:: Exercise instructions ::
Set down, exactly as written, every line from the top of the records below to the line containing "Cr1 Mo1 P2 (space", both ends included, and no others.
--- Data extracts Enclosed Below ---
Computed values

## ordered ZrS$_{0.5}$Se$_{1.5}$, freestanding sheet
DFT (LDA) results
ionization potential: 6.03 eV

Calculated properties

At the r2SCAN meta-GGA level, orthorhombic YAlC in Cmcm shows a root-mean-square Fermi velocity of 6.13 10⁵ m/s.
At the r2SCAN meta-GGA level, orthorhombic LaSiH in Cmcm shows a density of 5.13 g/cm³, an energy above competing phases of -79 meV/atom, a cohesive energy of 4.46 eV/atom and a states at Fermi level of 0.16 per eV per atom.
At the r2SCAN meta-GGA level, Ba2Au2Pb in P4/mbm shows a volume of 32.0 Å³ per atom.
At the PBEsol with the coupling to phonons level, CaZnAl3 in I4mm shows a Sommerfeld coefficient γ of 3.24 mJ/(mol K²).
First-principles data

F2 S1 Sc2 Se1 (space group P2<sub>1</sub>/m, #11), m/n superlattice, m = 2, n = 2 by DFT-HSE06 -> electron band mass 0.44 m0
Fe1 Ga2 Ir4 Zn1 (space group P4/mmm, #123) by DFT-PBEsol -> cell volume per atom 13.5 Å³ per atom
Cr1 Mo1 P2 (space group P-3m1, #164), m/n superlattice, m = 3, n = 3 by DFT-r2SCAN -> cell volume per atom 13.3 Å³ per atom
Ga1 Ir1 Si1 (space group P2/m, #10), m/n superlattice, m = 1, n = 1 by BLYP -> computed E<sub>gap</sub> 0.00 eV
Co1 Mn1 Ni2 (space group P4/mmm, #123) by DFT (LDA) -> density of states N(E) averaged over approximately E<sub>F</sub> ± 0.4 eV 1.471 states/eV per atom, DOS spin polarization near E<sub>F</sub> 27.55 %, max. atomic spin moment m<sub>s</sub> 2.316 Bohr magnetons
Co2 Cu1 Ni2 Pt1 Si6 (space group Pm, #6), m/n superlattice, m = 1, n = 1 by DFT-PBEsol -> density of states N(E) averaged over approximately E<sub>F</sub> ± 0.4 eV 0.462 states/eV per atom
cubic CaSiO<sub>3</sub> perovskite by AFQMC -> cell volume per atom 9.1 Å³ per atom; vs observed: CaSiO3 (P-1): volume 13.26 Å³/atom (diffraction)
Cd5 S1 Se1 Te4 Zn1 (space group P3m1, #156), m/n superlattice, m = 1, n = 1 by DFT-r2SCAN -> theoretical density 5.516 g/cc, average nearest-neighbour interatomic distance 2.669 Å, cell parameter a 4.448 Å, unit cell dimension c 21.94 Å, average distance from S to its 4 nearest neighbors 2.625 Å, average distance from Se to its 4 nearest neighbors 2.638 Å
ordered In<sub>2</sub>Te<sub>0.5</sub>S<sub>0.5</sub> (space group Amm2, #38) by DFT-PBEsol -> computed E<sub>gap</sub> 0.00 eV
As1 P1 S4 Sc6 (space group Pmmm, #47), m/n superlattice, m = 1, n = 1 by DFT (LDA) -> density of states N(E) averaged over approximately E<sub>F</sub> ± 0.4 eV 0.451 states/eV per atom
Ag1 Au1 Cu4 (space group Amm2, #38), m/n superlattice, m = 1, n = 1 by MACE-MPA-0 (machine-learned potential) -> formation enthalpy 0.02 eV atom⁻¹
ordered Zr<sub>0.5</sub>Ti<sub>0.5</sub>Ge<sub>2</sub> (space group F222, #22), m/n superlattice, m = 1, n = 1 by mBEEF -> computed E<sub>gap</sub> 0.00 eV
| compound | space group | system | theory | lowest optical phonon frequency at Γ (imaginary shown as negative) [1/cm] |
|---|---|---|---|---|
| Cu$_2$InGaO$_4$ | C2/m, no. 12 | pressure: 5 GPa | r2SCAN | 99.11 |
| Pt$_3$Al | Pm$\bar{3}$m, no. 221 | - | PBEsol | 103.2 |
r2SCAN+rVV10+SOC run on Zr10CuAuSn6 (P-31m) finished: cell volume per atom = 21.2 Å3/atom
SevenNet-l3i5 (machine-learned potential) run on Ga4Al3InSb8 (R3m) finished: cell volume per atom = 30.7 Å3/atom
GGA-PBEsol run on B2 MnPd (Pm-3m), (110) surface, 4.3 Å film (remark: not the ground state) finished: mean nearest-neighbour distance = 2.601 Å, film thickness measured between the outermost atomic centers = 2.293 Å, min. internuclear distance = 2.601 Å
GGA-PBE run on Pd2GeSi (Pmn21) finished: cell volume per atom = 15.8 Å3/atom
--- End of Enclosed Data extracts ---
:: Task answer ::
Computed values

## ordered ZrS$_{0.5}$Se$_{1.5}$, freestanding sheet
DFT (LDA) results
ionization potential: 6.03 eV

Calculated properties

At the r2SCAN meta-GGA level, orthorhombic YAlC in Cmcm shows a root-mean-square Fermi velocity of 6.13 10⁵ m/s.
At the r2SCAN meta-GGA level, orthorhombic LaSiH in Cmcm shows a density of 5.13 g/cm³, an energy above competing phases of -79 meV/atom, a cohesive energy of 4.46 eV/atom and a states at Fermi level of 0.16 per eV per atom.
At the r2SCAN meta-GGA level, Ba2Au2Pb in P4/mbm shows a volume of 32.0 Å³ per atom.
At the PBEsol with the coupling to phonons level, CaZnAl3 in I4mm shows a Sommerfeld coefficient γ of 3.24 mJ/(mol K²).
First-principles data

F2 S1 Sc2 Se1 (space group P2<sub>1</sub>/m, #11), m/n superlattice, m = 2, n = 2 by DFT-HSE06 -> electron band mass 0.44 m0
Fe1 Ga2 Ir4 Zn1 (space group P4/mmm, #123) by DFT-PBEsol -> cell volume per atom 13.5 Å³ per atom
Cr1 Mo1 P2 (space group P-3m1, #164), m/n superlattice, m = 3, n = 3 by DFT-r2SCAN -> cell volume per atom 13.3 Å³ per atom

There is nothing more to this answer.